Peace doesn’t always come with compromise. If anything, reluctant compromise builds up resentment and increases the likelihood of conflict.
Oftentimes, peace comes from a healthy distance. Good fences make good neighbours, and personal boundaries promote respectful love rather than mutual exploitation or inevitable settling.
Either on a personal level or a societal one, incompatible people should maintain a healthy distance if they are to be peaceful. You can be friendly with most people if you stay apart most of the time. If you’re forced to live together, I guarantee you’ll become enemies with most.
Shotgun weddings and marriages under pressure serve no one, not even the ones holding the shotgun.

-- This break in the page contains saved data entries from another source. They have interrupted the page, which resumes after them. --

First-principles data

HSE06 gives AlBAs2 (P-4m2) a calculated widest gap near the Fermi level of 1.237 eV and a calculated gap between filled and empty levels of 1.237 eV.
HSE06 predicts that Cs2Au2SnS4 (cesium gold tin sulfide) (Fddd) has a calculated widest gap near the Fermi level of 3.140 eV and a calculated gap between filled and empty levels of 3.140 eV.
{"compound": "Ga4B2As3Sb3", "space_group": "P3m1", "system": "+1% (0001) biaxial strain", "method": "DFT (PBEsol)", "lowest optical phonon at the zone centre (negative if imaginary) [cm⁻¹]": 31.52}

hexagonal InP (indium(III) phosphide) (P63mc, no. 186), at the lattice parameters of InAs by DFT-PBEsol (remark: without LO-TO splitting) → highest optical phonon frequency at Γ 284 cm⁻¹ [expt.: unstrained InP (zinc blende, F-43m): highest zone-centre phonon = 302 cm⁻¹ (confocal micro-Raman)]
monoclinic Ni4Zn3Si3 (Pm, no. 6) by SevenNet-0 (machine-learned potential) → Voigt–Reuss–Hill shear modulus 36.84 GPa, isotropic Young's modulus in the Voigt–Reuss–Hill (VRH) scheme 101.4 GPa
tetragonal ZnPb2 (I4/mcm, no. 140) by PET-OMAD-S (machine-learned potential) (remark: without LO-TO splitting) → highest optical phonon frequency at Γ 129 cm⁻¹
monoclinic Sc2ZnSiO6 (P21/c, no. 14) by DFT-PBEsol → average volume per atom 9.6 A^3/atom
trigonal Hf2Zr2SnS10 (P-3m1, no. 164), biaxial ε∥ = +1.5%, (0001) plane by PBE0@PBE → calculated electronic band gap 2.47 eV
trigonal Hg4S2SeTe (P3m1, no. 156) by DFT-HSE06 → calculated electronic band gap 0.00 eV
hexagonal Mg4PCl5 (P-62m, no. 189) by PBE0@PBE → calculated direct band gap 4.410 eV
orthorhombic InTaO4 (indium tantalate) (Cmmm, no. 65), biaxial ε∥ = +2%, (100) plane by PET-MAD-S 1.6 (machine-learned potential) → average volume per atom 12.7 A^3/atom [expt.: unstrained InTaO4 (P2/c): volume = 11.98 Å³/atom (diffraction)]
orthorhombic GaB2P3 (Cmc21, no. 36), biaxial ε∥ = +2.4%, (100) plane by HSE06@PBE → calculated electronic band gap 0.77 eV
EuGeN2 (P3m1), on the lattice of EuSnN2 by r²SCAN+rVV10 → Fermi velocity averaged over the Fermi surface 1.388 10⁵ m/s, maximum local spin moment 6.301 Bohr magnetons
monoclinic H4MgCdO4 (C2/m, no. 12) by r²SCAN+D3(BJ) → formation enthalpy -1.53 eV per atom
BaSr2Ru3O9 (P4/mmm), -2% uniaxial strain along [100] by DFT-PBE → net magnetic moment μ 0.36 μ_B/atom
Ba2SrTi3O9 (Cmmm), +2.4% uniaxial strain along [100], other dimensions held by DFT-r2SCAN → conduction-band effective mass 0.64 m_0
orthorhombic SiGe (Pmma, no. 51), +1% biaxial strain parallel to (001), zero out-of-plane strain by DFT-PBE → minimum optical phonon frequency ω_min at the Γ point (imaginary modes negative) 98.16 cm⁻¹
zinc-blende cadmium telluride by DFT-PBEsol → calculated electronic band gap 0.59 eV [expt.: band gap = 1.45 eV (298 K)]
hexagonal EuAg5 (P6/mmm, no. 191), +1% biaxial strain parallel to (0001), zero out-of-plane strain by DFT-PBE → maximum local spin moment 6.614 Bohr magnetons, total energy per atom referenced to zero strain 1.610 meV atom⁻¹, mean in-plane normal stress in the tension-positive convention 1.298 GPa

This is why I promote the notion that forced “unity” is a recipe for destruction. Empires lead to war because they force incompatible cultures to live together. Forcing them to live together is a mistake. Want peace in the Middle East? Give each tiny region its independence. Israel-Palestine should be split into 10 independent states. Yugoslavia saw peace when it was split; Germany saw disastrous wars right after its states were unified. The “republics” of the Soviet Union saw monstrous authoritarianism as the only way to keep disparate people together. No matter how bad things are for them still, they’re not even nearly as bad as they were then. Lebanon will see peace when it is dissected into independent mini-states. The same goes for Europe; Europeans will see freedom when the EU dissolves, and when Europe splits into thousands of little Lichtensteins. The UK will return to order when each kingdom gets back its sovereignty, and then each country becomes an independent state. And the USA will finally escape the imperialist contract with the devil it has enslaved itself with, once its states start succeeding.
Last thought
The ease of divorce makes marriage all the more meaningful. If you can leave at any point, no questions asked, and you still choose to stay, then that’s a place worth being. This applies to every other relationship, too, especially in negotiation.